After the other 10 minutes have passed, take out the container and inspect the chicken pieces. Do they seem thoroughly cooked? If not, back in the oven for 3 minutes, and crank it up to 200 degrees Celcius (~390 degrees Fahrenheit).
Everything seems fine? Awesome! Ideally, let it rest for a few minutes. Just serve it in the container. It’s hot hot hot, so remember to set the container on a piece of cloth (or coaster or something) to not damage your table.
Usually, I like to eat it with rice and bok choy and perhaps some mushrooms. Below is a photo I took some time ago. Looks so salivating, doesn’t it?
There will most likely be leftovers. That’s why I like to use those Pyrex containers – simply put on the lid and store in the fridge straight away. Pretty convenient, yeah?
The leftovers can be used to make quick sandwiches, burritos, samosas or even spring rolls. Add cheddar and ketchup for some extra zing.
Oh, that reminds me…the gravy. Is it called the sauce or the gravy…or…broth? I’m still not sure. Anyway, do NOT throw the gravy out! It’s so filled with flavorful goodness that can be used to cook, say, fried rice or pasta dishes. You can even use it as a flavoring for croutons.
(1) If you want the chicken to have a bit more of a golden hue, put a tablespoon of soy sauce. It doesn’t really affect the flavor profile much, but the improved color can help with the presentation aspect. Useful for impressing people, I guess.
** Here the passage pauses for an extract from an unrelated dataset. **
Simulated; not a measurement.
{"formula": "Li4CrMoO6", "space_group": "C2", "property": "band gap", "method": {"name": "HSE06, without phonons or spin–orbit coupling", "program": "dft", "known_error": "In our tests on 44 magnetic insulators of 3d metals, HSE06 missed the measured gap, mostly an edge of absorption, by 0.7 eV on average, and was usually too wide."}, "notes": ["Whether the gap is direct is judged in the zone of the magnetic cell, which is twice as large as the crystal's primitive cell and folds its bands.", "An atomic sphere holds only a third to three quarters of a 4d or 5d ion's spin.", "The remaining notes are on the crystal's structure and ground state.", "The gap in r²SCAN+U may be too narrow, but a U on Mo or W can also open a gap in a crystal that is really a metal.", "r²SCAN+U can choose the wrong magnetic order, or give one to a crystal that really has none."], "caution": "Some of these results are doubtful; see the notes after them.", "structure": {"cell": {"a": 5.043, "b": 8.856, "c": 5.06, "beta": 108.49}, "sites": [["Li", "2a", 0, 0, 0], ["Li", "2a", 0, 0.3155, 0], ["Li", "2a", 0, 0.6324, 0], ["Li", "2b", 0, 0.1452, 0.5], ["Cr", "2b", 0, 0.4887, 0.5], ["Mo", "2b", 0, 0.8156, 0.5], ["O", "4c", 0.2287, 0.651, 0.737], ["O", "4c", 0.2422, 0.8274, 0.2772], ["O", "4c", 0.2479, 0.4769, 0.2665]], "relaxed_in": "r²SCAN+U (U = 1 eV on Cr and 2.7 eV on Mo)", "starting_structure": "a calculated one from the Open Quantum Materials Database"}, "values": {"band_gap_eV": 2.03, "gap_type": "indirect", "least_direct_gap_eV": 2.07, "sizes_of_the_largest_moments_within_atomic_spheres_μB": {"Cr": 2.42, "Mo": 0.5}}, "ground_state": {"method": "r²SCAN+U", "program": "dft", "energy_above_hull_meV_per_atom": 21, "band_gap_eV": 1.62, "magnetic_order": "antiferromagnetic"}, "notes_on_the_results": {"notes": ["HSE06 can hold up moments and open a false gap in a compound of a 4d or 5d metal that is really a metal, as many ruthenates and molybdates are."]}, "run_times": {"this_property": ["HSE06 single point with band energies, 2 runs (24 atoms, 32 k-points, bands at 2 k-points, spin-polarised): 36 to 39 s each on 16 vCPUs.", "PBEsol+U single point, 2 runs (24 atoms, 12 k-points, spin-polarised): 10 to 16 s each on 4 vCPUs (Intel Xeon).", "PBEsol+U search for the lowest filling of the orbitals (24 atoms, 12 k-points, spin-polarised, light settings): 2.0 min on 4 vCPUs (Intel Xeon).", "Together these used 30 vCPU-minutes."]}}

(2) Try substituting the bird’s eye chili with habanero or other hotter varieties of peppers. As a reference point, the bird’s eye chili has around half the Scoville units of habaneros. Just, whatever you do, don’t use bell peppers. That would just taste disappointing.
(3) Probably obvious, but marinading overnight, or even a few hours, will significantly improve the chicken’s taste. This seems pretty cumbersome, however.